Now that I know how it's done, I'm sure it would have taken less than an hour to install.


In box

Out of box


Hitch pin and ball receiver

Finally INSTALLED!

The wiring harness was next.  This would have been an easy task if it wasn't for the rear wiring harness that was tucked away and was taped in TWO areas.  The front install was extremely easy.  First I disconnected the battery and then started to take off the two panels - one on the drivers side and the other  below the steering wheel.  Finding the hole underneath the dash was the only hard part.  Once that was finished I was able to hook up all the connectors and relay blocks.  Then I went to the rear driver's side and saw the plug tucked away.  I was able to pull it through after I released the driver's side bolts and middle bolts of the hitch.  This should have been done before the hitch was mounted but I didn't want a dangling wiring harness before the hitch was installed.  So after releasing the first set of green tape, I could not pull the harness far enough.  Eventually I put my fingers through and followed the harness back.  Apparently there was ANOTHER tape wrap!  This one was very difficult and I finally got a good hold of it and pulled until it broke.  After that the remaining clips and harness were easy to install under the bumper.

The last step involved putting in all the fuses in the fuse box in the engine bay and then reconnecting the battery.

Wheel Locks

Got a set of wheel locks and it took 15 mins to put all 4 on.  They even come with a bag that holds the key.

Monday, February 1, 2010

Bull Bar Installation



After an exhaustive search for an all black bull bar I finally found one. The installation should have taken nothing more than an hour but the cutting of the splash guard was really hard. In all it took me over 4 hours with the repositioning of the splash guard and cutting it to fit the brackets. The installation procedures come with a template but it only makes a cut for the area where the bolts for the bracket are. It does NOT cut into the area where the bracket sticks out beyond the splash guard.

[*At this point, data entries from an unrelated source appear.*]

DFT results

With r²SCAN, we obtain for HgPd2Zr in Fmmm, orthorhombic an electronic DOS in a window of about ±0.4 eV centered on the Fermi energy of 0.681 states/eV per atom and a maximum zone-centre phonon frequency ω_max of the modelled cell of 196.1 cm-1.
With PBEsol+U+SOC, we obtain for CdMgSr10 in I4/mmm, tetragonal (lattice parameters set to Ca10MgCd values) an electronic DOS in a window of about ±0.4 eV centered on the Fermi energy of 1.155 states/eV per atom.
Calculations on L10 PdZn in P4/mmm with LDA yield an electronic DOS in a window of about ±0.4 eV centered on the Fermi energy of 0.322 states/eV per atom.
With GGA-PBEsol, we obtain for Ba3Pd3Zn3CdSi2 in Cm an electronic DOS in a window of about ±0.4 eV centered on the Fermi energy of 0.570 states/eV per atom.
With r²SCAN+SOC, we obtain for AlCuPtAg in Pmmm, orthorhombic an electronic DOS in a window of about ±0.4 eV centered on the Fermi energy of 0.339 states/eV per atom.
Calculations on In3S2 in C2/m with GGA-PBEsol yield an electronic DOS in a window of about ±0.4 eV centered on the Fermi energy of 0.217 states/eV per atom and a maximum zone-centre phonon frequency ω_max of the modelled cell of 223.6 cm-1.
With OFR2, we obtain for MoVP2 in Pmc21, orthorhombic (superlattice with 2/2 periodicity) an electronic DOS in a window of about ±0.4 eV centered on the Fermi energy of 0.517 states/eV per atom.
Calculations on In3Al3Ru4Mn2 in I4/mmm, tetragonal with LDA yield an electronic DOS in a window of about ±0.4 eV centered on the Fermi energy of 0.660 states/eV per atom, a spin polarisation in the vicinity of the Fermi level of -30.16 % and a maximum site-projected spin moment of 2.907 Bohr magnetons.
With GGA-PBEsol, we obtain for AlWSe2S2 in Cmmm, orthorhombic an electronic DOS in a window of about ±0.4 eV centered on the Fermi energy of 0.555 states/eV per atom and a maximum zone-centre phonon frequency ω_max of the modelled cell of 425.8 cm-1.
Calculations on ScY3C2 in R-3m, rhombohedral with LDA (VWN) yield an electronic DOS in a window of about ±0.4 eV centered on the Fermi energy of 0.851 states/eV per atom.
Calculations on In3PdIr2 in P4/mmm, tetragonal with vdW-DF-cx yield an electronic DOS in a window of about ±0.4 eV centered on the Fermi energy of 0.299 states/eV per atom.
With optB86b-vdW, we obtain for OsMgO4 in P2/c, monoclinic an electronic DOS in a window of about ±0.4 eV centered on the Fermi energy of 0.574 states/eV per atom.
Calculations on VW2S4 in C2/m with HSE06 yield an electronic DOS in a window of about ±0.4 eV centered on the Fermi energy of 0.169 states/eV per atom, a spin polarisation in the vicinity of the Fermi level of -2.79 % and a maximum site-projected spin moment of 2.511 Bohr magnetons.
Calculations on Zn4YBa in C2/m, monoclinic with HSE06 yield an electronic DOS in a window of about ±0.4 eV centered on the Fermi energy of 0.577 states/eV per atom.
Calculations on Sn5GeSiC3 in Cm with HISS yield an electronic DOS in a window of about ±0.4 eV centered on the Fermi energy of 0.033 states/eV per atom and a ΔH_mix relative to Sn5GeSi4 (Imm2) and Sn5GeC4 (Imm2) of 103.3 meV per atom.
With LAK, we obtain for NbWS2Te2 in Cm, monoclinic an electronic DOS in a window of about ±0.4 eV centered on the Fermi energy of 0.426 states/eV per atom.
Calculations on VZrGe in P4/nmm, tetragonal with HSE06 yield an electronic DOS in a window of about ±0.4 eV centered on the Fermi energy of 0.340 states/eV per atom and a maximum zone-centre phonon frequency ω_max of the modelled cell of 319.8 cm-1.
Calculations on CuSnAl in Ima2, orthorhombic with optB86b-vdW yield an electronic DOS in a window of about ±0.4 eV centered on the Fermi energy of 0.343 states/eV per atom and a ΔH_mix relative to Al2Cu (I4/mcm) and Sn2Cu (I4/mcm) of 59.33 meV per atom.
With rVV10, we obtain for TiBrCl2 in P1, triclinic an electronic DOS in a window of about ±0.4 eV centered on the Fermi energy of 0.587 states/eV per atom, a spin polarisation in the vicinity of the Fermi level of 87.22 %, a maximum zone-centre phonon frequency ω_max of the modelled cell of 347.4 cm-1 and a maximum site-projected spin moment of 0.815 Bohr magnetons.
Calculations on W2C in I4/mcm, tetragonal with rev-vdW-DF2 yield an electronic DOS in a window of about ±0.4 eV centered on the Fermi energy of 0.517 states/eV per atom.
With r²SCAN, we obtain for In3Zn2AlPt3Ba3 in Cm, monoclinic an electronic DOS in a window of about ±0.4 eV centered on the Fermi energy of 0.522 states/eV per atom and a maximum zone-centre phonon frequency ω_max of the modelled cell of 313.1 cm-1.
With r²SCAN, we obtain for LaAgMgCa in Imm2, orthorhombic an electronic DOS in a window of about ±0.4 eV centered on the Fermi energy of 0.767 states/eV per atom, a maximum zone-centre phonon frequency ω_max of the modelled cell of 210.1 cm-1 and a ΔH_mix relative to CaMg2La (Fm-3m) and CaAg2La (Fm-3m) of 50.09 meV per atom.
Calculations on Zn2PtNi3La4 in Cm, monoclinic with r²SCAN yield an electronic DOS in a window of about ±0.4 eV centered on the Fermi energy of 0.738 states/eV per atom, a G_Hill of 21.26 GPa, a VRH Young's modulus of 58.58 GPa, a maximum zone-centre phonon frequency ω_max of the modelled cell of 180.8 cm-1, a ΔH_mix relative to La2Ni2Zn (Immm) and La2Pt2Zn (Immm) of -2.320 meV per atom and an isotropic Poisson ratio (VRH) of 0.378.
With r²SCAN, we obtain for Ga in R-3m, rhombohedral (pressure: 2 GPa) an electronic DOS in a window of about ±0.4 eV centered on the Fermi energy of 0.207 states/eV per atom.
Calculations on Al4In2N5P in P3m1, trigonal with GGA-PBEsol yield an electronic DOS in a window of about ±0.4 eV centered on the Fermi energy of 0.057 states/eV per atom, a G_Hill of 57.84 GPa, a VRH Young's modulus of 153.1 GPa, an elastic modulus C11 of 220.1 GPa, an elastic modulus C12 of 98.35 GPa and an elastic modulus C13 of 99.57 GPa.
With vdW-DF2, we obtain for CuAuF4 in C2/m an electronic DOS in a window of about ±0.4 eV centered on the Fermi energy of 0.527 states/eV per atom, a spin polarisation in the vicinity of the Fermi level of -0.04 % and a maximum site-projected spin moment of 0.064 Bohr magnetons.
With HSE06, we obtain for TiTe in Pnma, orthorhombic an electronic DOS in a window of about ±0.4 eV centered on the Fermi energy of 0.362 states/eV per atom.
Calculations on Ga3InSb2 in P-3m1, trigonal with rSCAN yield an electronic DOS in a window of about ±0.4 eV centered on the Fermi energy of 0.364 states/eV per atom.
With GGA-PBEsol, we obtain for NbS in Cmcm an electronic DOS in a window of about ±0.4 eV centered on the Fermi energy of 0.612 states/eV per atom.
Calculations on GaAu3Sr2 in Pmm2, orthorhombic with HSE12s+SOC yield an electronic DOS in a window of about ±0.4 eV centered on the Fermi energy of 0.461 states/eV per atom.
With HSE06, we obtain for Sc4As3Te in Cmmm an electronic DOS in a window of about ±0.4 eV centered on the Fermi energy of 0.244 states/eV per atom, a G_Hill of 58.61 GPa, a VRH Young's modulus of 143.8 GPa, a maximum zone-centre phonon frequency ω_max of the modelled cell of 285.4 cm-1, an isotropic Poisson ratio (VRH) of 0.227 and a polycrystalline longitudinal elastic wave velocity vl of 5.681 km s⁻¹.
Calculations on V2TiW3C6 in P3m1, trigonal with HSE06 yield an electronic DOS in a window of about ±0.4 eV centered on the Fermi energy of 0.391 states/eV per atom.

Calculations on the Ru4 cluster on a (101)-oriented α-cristobalite SiO2 substrate with NH2 at an areal density of 4.9 nm⁻² (best structure from the search, no reaction with the substrate) with rev-vdW-DF2 (remark: the same calculation in r2SCAN+rVV10 missed its lab check; may include a change of the surface itself; an atom lies within the surface; includes the cost of raising sunken adatoms to the surface; the surface is metastable, as it has a lower form; the flat form isn't level) yield a binding energy per atom relative to isolated adatoms (positive = bound) of 1.35 eV.

Calculations on an N atom (in C6H17HfN2O; bonded to 2 C and Hf; one of 2 alike) of the adsorbed product of the step O-Hf(NEtMe)3* + H2O → O-Hf(NEtMe)2(OH)* + HNEtMe (earlier: Hf(NEtMe)4 binds at O-H and loses NEtMe as HNEtMe) on (0001)-oriented α-Al2O3 with its surface hydroxylated to 15.3 bridging OH per nm² (0.73 nm⁻² coverage) with PBEsol ΔSCF on r²SCAN+rVV10 geometries (remark: not checked against measurements; the product may have lower forms) yield a N 1s binding energy shift vs. N bound to 2 C and Hf in gaseous TEMAH of -1.35 eV.

With DFT (r2SCAN), we obtain for an O atom (bonded to 2 In, 1 Ga and 1 Zn at 1.89 to 2.23 Å) in InGaZnO4 (amorphous, low density, 5.53 g/cm³) (quenched, defect-free, sample ID 2) (remark: such values missed their lab check; a learned potential made the glass; the sign means little, as η is near 1) a ¹⁷O quadrupolar coupling constant C_Q of 2.28 MHz and a quadrupolar asymmetry of 0.93.

Calculations on an O atom (bonded to 2 Al and Ni of the surface) of reacted CO2 (split into O (on Al and Ni) and CO (on Ni)) on clean NiAl(110) (1.08 nm⁻² coverage) with r²SCAN+rVV10 (remark: other products may be lower) yield an O(adsorbate)-Al(surface) bond distance of 1.80 Å, an O(adsorbate)-Ni(surface) bond distance of 1.96 Å and a height above the topmost non-hydrogen atom of the adsorbate-free surface of 1.0 Å.

Calculations on orthorhombic Pca2₁ HfO2 ((111)-oriented layer strained biaxially by -2%, whole-crystal polarization flip in which oxygen goes through the planes of metal atoms, by way of Pbcm) with DFT (PBEsol) (remark: the same calculation in r2SCAN+rVV10 missed its lab check; real films switch at far lower fields) yield an intrinsic coercive field from the maximum slope of the switching path, forward of 17.0 MV/cm and an ideal coercive field from the steepest point of the switching energy profile, backward of 17.0 MV/cm.

Calculations on an In atom (bonded to 5 O; 2.00 Å from the defect) at an O vacancy (charge +2; the missing O was bonded to 1 In and 3 Zn; nearest metals In at 2.0 Å, Zn at 2.4 Å, Zn at 2.4 Å, Zn at 2.5 Å and Zn at 3.1 Å) in amorphous In-Ga-Zn oxide (In:Ga:Zn = 1:1:4) with DFT (r2SCAN) (remark: not checked against measurements; a learned potential made the glass; without the cell's charged background, about 0.2 eV higher per unit of positive charge; with the core hole its sign may differ) yield an initial-state chemical shift of the In 1s binding energy from its mean in the defect-free film of 0.16 eV and an In 1s binding energy shift in the initial-state approximation, relative to the same atom without the defect of 0.52 eV.

With r²SCAN+rVV10, we obtain for anatase TiO2 with 4 La for Ti and 2 O vacancies in 8 formula units (lowest arrangement found, stress-free, space group P21/c) (remark: not checked against measurements; the anatase cell is probably only metastable; the anatase cell is partly reconstructed) a mean Ti–X distance (X = bonded atom) of 1.817 Å, a Ti-site ECoN of 4, a mean La–X distance (X = bonded atom) of 2.419 Å and a La-site ECoN of 6.

With r²SCAN+rVV10 with HSE06 band edges, we obtain for Mg on Mo's site in 3R-MoS2 [R3m] (in the growth that favours it most, with chemical potentials relative to the elements of -3.38 eV for Mg and -2.94 eV for Mo) (remark: a lower state may be missing; not checked against measurements) an E_f(q = -1, EF = E_VBM) of 4.26 eV, an E_f(q = -2, EF = E_VBM) of 5.13 eV and an energy of defect formation with the Fermi level at the gap centre of 3.55 eV.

Once the splash guard is cut and fitted, all it took was tightening six bolts for the bracket under the Ridgeline and four bolts to attach the bull bar to the brackets. The driver side of the bull bar was bent a little. I think this was done on purpose to be able to fit the bull bar without being flush against the bracket. After tightening the right side with the supplied bolts, that side was bent inwards and became flush against the bracket.

Next was the positioning of the bar. I eyeballed it and used a jack stand with a towel on top, so as not to scratch the paint, to hold the position while I tightened. It looks like I didn't center it too well since it is slightly drooping on the passenger side. This should be an easy fix of loosening the two bolts, positioning up a little, and tightening again.

I had a couple of auxiliary lights from the FJ brush guard that I bolted on there PRIOR to the installation.



Next will be the wiring up of the lights. Hopefully the Honda switch/button will work well and I will have a clean look. If not, I'll probably cut one of the covers and have the Tacoma switch on top of it.


Tuesday, December 15, 2009

FJ is gone





I decided to purchase a Honda Ridgeline after the FJ. It's a nice truck with many possibilities.

Step 1 - Sell all FJ parts for the Ridgeline accessories.